Again, brother Rainwater misses the boat. No one restricts these passages. They give the individual the authority to help non-Christians. No one says these passages apply to saints only! These passages have no connection with the work of the church, and the benevolent work of the church is to saints only. He has earlier admitted that both commands are to individuals. However, it doesn't say "only" to individuals, therefore the church can get into the act because of his unscriptural principle. Shades of instrumental music!! We are told to sing but not to sing only, therefore, we can bring in the piano. If he can apply an unscriptural principle to the work of individuals and churches, I should be able to think up one to get the piano in, because it doesn't say "only." If brother Rainwater can go beyond the specific authority in these passages concerning the work of the individual, why doesn't he go all the way beyond the specific authority in Eph. 5:19 and Col. 3:16 and bring in the piano.
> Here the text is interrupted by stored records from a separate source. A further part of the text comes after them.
First-principles data

PbCd2F6 (space group I4/mmm) by DFT (PBE) → a-axis length 3.962 Å, length of lattice vector c 17.14 Å, calculated density 6.740 g/cm³, mean nearest-neighbour distance 2.413 Å, shortest Pb–neighbor distance in the first coordination shell 2.538 Å, distance from lead to the furthest atom in its first coordination sphere 2.538 Å
SnPtS4 (space group P3m1) by r²SCAN+D3(BJ) → a-axis length 3.594 Å, length of lattice vector c 11.28 Å, calculated density 5.817 g/cm³, mean nearest-neighbour distance 2.474 Å
ordered In0.5GaAl0.5O3 (space group R3), (0001) plane strained biaxially by +0.5% by DFT (PBE) → a-axis length 5.169 Å, length of lattice vector c 13.60 Å, calculated density 5.970 g/cm³, mean nearest-neighbour distance 1.958 Å, shortest O–neighbor distance in the first coordination shell 1.917 Å, distance from oxygen to the furthest atom in its first coordination sphere 2.297 Å
SrCr2As2 (space group I4/mmm) by DFT (PBE) → a-axis length 3.926 Å, length of lattice vector c 13.10 Å, calculated density 5.615 g/cm³, mean nearest-neighbour distance 2.647 Å, shortest Cr–neighbor distance in the first coordination shell 2.490 Å, distance from chromium to the furthest atom in its first coordination sphere 2.776 Å [observed: a = 3.918, c = 13.05 Å]
MgHgI4 (space group P-4m2) by PBE+D3(BJ) (remark: doubtful) → a-axis length 4.360 Å
barium iron niobate (Ba2FeNbO6) (space group Amm2), spin polarization neglected by DFT (PBE) → a-axis length 7.969 Å, cell length b 5.719 Å, length of lattice vector c 5.719 Å, calculated density 6.618 g/cm³, mean nearest-neighbour distance 2.143 Å
FeCoNi2B2 (space group Fmm2), -2.4% uniaxial strain along [010] by DFT (PBEsol) → a-axis length 4.201 Å, cell length b 6.869 Å, length of lattice vector c 7.013 Å, calculated density 8.331 g/cm³, mean nearest-neighbour distance 2.103 Å, shortest Co–neighbor distance in the first coordination shell 2.095 Å
Tm2V6Mn2Fe9 (space group R-3m) by DFT (PBE) → a-axis length 8.668 Å, length of lattice vector c 11.74 Å
ordered MgS0.5Te0.5 (space group P3m1), (11-20) plane strained biaxially by +1% by DFT (PBEsol) → a-axis length 4.299 Å, length of lattice vector c 7.005 Å, calculated density 3.116 g/cm³, mean nearest-neighbour distance 2.540 Å, shortest Te–neighbor distance in the first coordination shell 2.720 Å, distance from tellurium to the furthest atom in its first coordination sphere 2.807 Å
LaPd2P2 (space group I4/mmm), (001) plane strained biaxially by +2.4% by DFT (PBEsol) → a-axis length 4.256 Å, length of lattice vector c 9.643 Å, calculated density 7.865 g/cm³, mean nearest-neighbour distance 2.538 Å, shortest Pd–neighbor distance in the first coordination shell 2.486 Å, distance from palladium to the furthest atom in its first coordination sphere 2.486 Å [observed: unstrained LaPd2P2 (I4/mmm): a = 4.188, c = 9.857 Å]
MoRuN2 (space group P6_3/mmc) by DFT (r2SCAN) → a-axis length 2.878 Å, length of lattice vector c 11.10 Å, calculated density 9.392 g/cm³, mean nearest-neighbour distance 2.144 Å
SD-Li2PNO2 by DFT (PBEsol) → a-axis length 9.031 Å, cell length b 5.399 Å, length of lattice vector c 4.702 Å, calculated density 2.632 g/cm³, mean nearest-neighbour distance 1.701 Å, shortest P–neighbor distance in the first coordination shell 1.558 Å [observed: a = 9.069, b = 5.4, c = 4.686 Å (powder X-ray diffraction, on the paper's own axes)]
ordered Hf0.5Ti0.5CrN2 (space group P2/m) by DFT (PBEsol) → a-axis length 4.986 Å, cell length b 3.055 Å, length of lattice vector c 5.275 Å, calculated density 8.536 g/cm³, mean nearest-neighbour distance 2.084 Å, conventional unit-cell parameter β 110.7 deg
CaHfCo5Ni5 (space group Cmm2), -3.6% uniaxial deformation along [010] by DFT (LDA) → a-axis length 4.766 Å, cell length b 7.817 Å, length of lattice vector c 7.764 Å, calculated density 9.262 g/cm³, mean nearest-neighbour distance 2.353 Å, shortest Hf–neighbor distance in the first coordination shell 2.537 Å
Mg3GeO4 (space group Cm) by rev-vdW-DF2 → a-axis length 4.284 Å, cell length b 4.220 Å, length of lattice vector c 9.798 Å, calculated density 4.005 g/cm³, mean nearest-neighbour distance 2.019 Å, conventional unit-cell parameter β 101.2 deg
D023 hafnium trialuminide (space group I4/mmm), (110) plane strained biaxially by +2% by DFT (r2SCAN) → a-axis length 4.000 Å, length of lattice vector c 17.40 Å, calculated density 6.191 g/cm³, mean nearest-neighbour distance 2.792 Å, shortest Al–neighbor distance in the first coordination shell 2.791 Å, distance from aluminum to the furthest atom in its first coordination sphere 3.025 Å [observed: unstrained HfAl3 (I4/mmm): density = 6.31 g/cm³ (X-ray); unstrained HfAl3 (ZrAl3 type, I4/mmm): a = 3.989, c = 17.156 Å]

First-principles data

With GGA-PBEsol, we obtain for ordered Ga0.5In0.5N [P3m1] a theoretical lowest direct bandgap of 0.207 eV. Experiment gives Ga0.5In0.5N (alloy, wurtzite, P63mc) a band gap of 1.75 eV (film, 295 K, optical absorption). Calculations on Y2In3GaN6 [Cm] with GGA-PBEsol yield a volume per atom of 15.5 Å³ per atom. With mBJ, we obtain for Mn2OS [P2_1/m] (-2.4% biaxial strain in the (100) plane) a theoretical lowest direct bandgap of 1.196 eV. With GGA-PBE, we obtain for YScInN3 [P-3m1] (P-3m1 order with 33% unlike pairs) a m_h* (harmonic average over directions) of 0.429 m_e and an energy per atom referenced to the P3m1 atomic arrangement of 0.373 meV atom⁻¹. With GGA-PBEsol, we obtain for YAlN2 [Pmmn] a mass per unit volume of 5.215 g/cm^3, an average nearest-neighbour interatomic distance of 2.121 Å, an a-axis length of 3.111 Å, a b-axis lattice constant of 4.701 Å, a cell length c of 6.266 Å and an Y-site bond length averaged over the 6 nearest neighbours of 2.346 Å. With r2SCAN+rVV10, we obtain for Sc2In2AlN5 [R3m] a m_h* (harmonic average over directions) of 0.578 m_e. With GGA-PBEsol, we obtain for ordered Sn0.25Ge0.75O2 [Cmmm] (+2.4% uniaxial strain along [010]) a theoretical lowest direct bandgap of 1.035 eV. Calculations on Se [P3_121] (-2% uniaxial strain along [11-20]) with r2SCAN+D3(BJ) (remark: doubtful: it relaxed to a cell whose proportions differ from the given one's by over 8%) yield a m_h* (harmonic average over directions) of 0.362 m_e, an elastic strain energy of 0.575 meV atom⁻¹ and a uniaxial stress σ (positive in tension) of -0.255 GPa. Measurements on unstrained Se (trigonal, P3121) find a hole mass of 1.4 m_e (density-of-states). With MACE-MPA-0 (machine-learned potential), we obtain for RuIr2Co2 [I4/mmm] a Voigt–Reuss–Hill shear modulus of 164.2 GPa, a Hill-averaged Young's modulus of 415.2 GPa, a C11 of 563.6 GPa, a C12 of 105.1 GPa, a C13 of 225.8 GPa and a C33 of 409.7 GPa. Calculations on ordered Sn0.25Ge0.25Si0.5O2 [Pmmm] (+0.8% uniaxial strain along [010]) with GGA-PBEsol yield a volume per atom of 9.5 Å³ per atom. With GGA-PBEsol, we obtain for Sr2LaRuO6 [R-3] (remark: not the ground state) a ΔH_f of -2.43 eV per atom. Calculations on magnesite (MgCO3) [R-3c] (+3% biaxial strain in the (0001) plane) with optB88-vdW yield a volume per atom of 9.9 Å³ per atom. Experimentally, unstrained MgCO3 (R-3c) has a volume of 9.32 Å³/atom (diffraction). Calculations on Ga2AlN3 [P3m1] (+0.8% uniaxial strain along [0001]) with LDA yield a volume per atom of 10.9 Å³ per atom. With GGA-PBEsol, we obtain for Ba3ZrTi2O9 [Pmm2] (-2.4% uniaxial strain along [010]) an a-axis length of 4.077 Å, a b-axis lattice constant of 11.74 Å, a cell length c of 4.171 Å, a mass per unit volume of 6.181 g/cm^3, an average nearest-neighbour interatomic distance of 2.104 Å and a shortest Ti nearest-neighbour distance of 1.819 Å. With HSE06@PBE, we obtain for Mg2ZnCl6 [C2/m] (-1% biaxial strain in the (100) plane) a theoretical lowest direct bandgap of 6.188 eV. With PET-OMAD-S (machine-learned potential), we obtain for B2 RuAl [Pm-3m] (remark: without LO-TO splitting) a highest-frequency Γ mode without LO–TO splitting of 317 cm-1. With GGA-PBE, we obtain for AlB2N3 [Cm] (+1% uniaxial strain along [001]) a volume per atom of 8.8 Å³ per atom. With rev-vdW-DF2, we obtain for CoZrH3 [Cmcm] a mass per unit volume of 6.528 g/cm^3, an average nearest-neighbour interatomic distance of 1.743 Å, an a-axis length of 3.526 Å, a b-axis lattice constant of 10.34 Å, a cell length c of 4.277 Å and a Zr-site bond length averaged over the 3 nearest neighbours of 2.123 Å. Measurements on it find a density of 6.5 g/cm³ and a = 3.527, b = 10.463, c = 4.343 Å (powder, 298 K, diffraction, on the paper's own axes). With RPBE, we obtain for Fe3Co6InAl2 [Immm] (-3.6% biaxial strain in the (001) plane) a net magnetization of 1.24 Bohr magnetons per atom. With GGA-PBEsol, we obtain for Pb2SnZr3O9 [P-3m1] an electron band mass of 0.29 m_e. With GGA-PBE, we obtain for B2 RuNb a density of electronic states g(E) within roughly 0.2 eV on either side of the Fermi level of 1.599 states/eV per atom and a mean Fermi velocity ⟨v_F⟩ of 3.068 10⁵ m/s. Calculations on rock-salt HfN [Fm-3m] with GGA-PBEsol yield a ΔH_f of -1.95 eV per atom. Experiment gives it a formation enthalpy of -88.2 kcal/mol (B1, 298 K). With PET-MAD-S 1.6 (machine-learned potential), we obtain for Pb2SnSe2Te [I4mm] (-1.5% uniaxial strain along [100]) a volume per atom of 31.3 Å³ per atom. With PW91, we obtain for rhombohedral Sb [R-3m] (remark: doubtful) a density of electronic states g(E) within roughly 0.4 eV on either side of the Fermi level of 0.161 states/eV per atom.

Perhaps he feels he can apply his principle to the case; however, God will not accept this "of faith."

He finally states that he is not alone in the conclusion that he has reached. He then quotes Robert Welch, Foy Wallace, Daniel Sommer, and Curtis Porter as holding the same position. Even if these men did agree with brother Rainwater, what does this prove as far as Bible authority is concerned? It matters not who said what; if God's Word does not give authority, there is none!

The last quote we notice is this;

"Only recently have we seen the doctrine of 'saints only' come forth with vigor. The restriction to individual action only of Gal. 6:10 and James 1:27 is of recent date comparably speaking and smacks of accommodative interpretation.'

Again we ask, what does this prove as far as Bible authority is concerned? It proves nothing! However, we might note that the restriction to individual action only in Gal. 6:10 and James 1:27 is not of recent date. It actually dates back before the foundation of the world to that time when God ordained the plan of human redemption which includes the church and its activities. This phase of God's plan was recorded by James and Paul!

Brother Rainwater and perhaps others do not agree that James 1:27 and Gal. 6:10 are individual only passages. Perhaps they might contrive situations where a child will die unless the church, by church action under the disguise of "individual collective action" from the treasury helps him. It is very doubtful that such a situation might arise, but suppose they concoct one and then say, "if not, why not?" I do not know all of God's reasons for setting His plan in order as He did, but I'm sure that we must go strictly by His authority or we will be in sin. If brother Rainwater and others can hold their question a little longer, I'm sure that in eternity the Lord will be glad to accommodate them!

In summary, we see that his position depends on an assumed unscriptural principle of church action based on James 1:27. Notice how this principle applies in other situations: A horse eats grass. A cow eats grass and gives milk. Therefore, because the horse and cow eat grass the horse eats because the cow eats and the horse gives milk! "If not, why not?" But, this is not logical and the conclusion is not true. Who would say that a horse receives authority to eat grass and thus can give milk because the cow eats grass and gives milk? No one would. But, brother Rainwater must if he is consistent with his principle.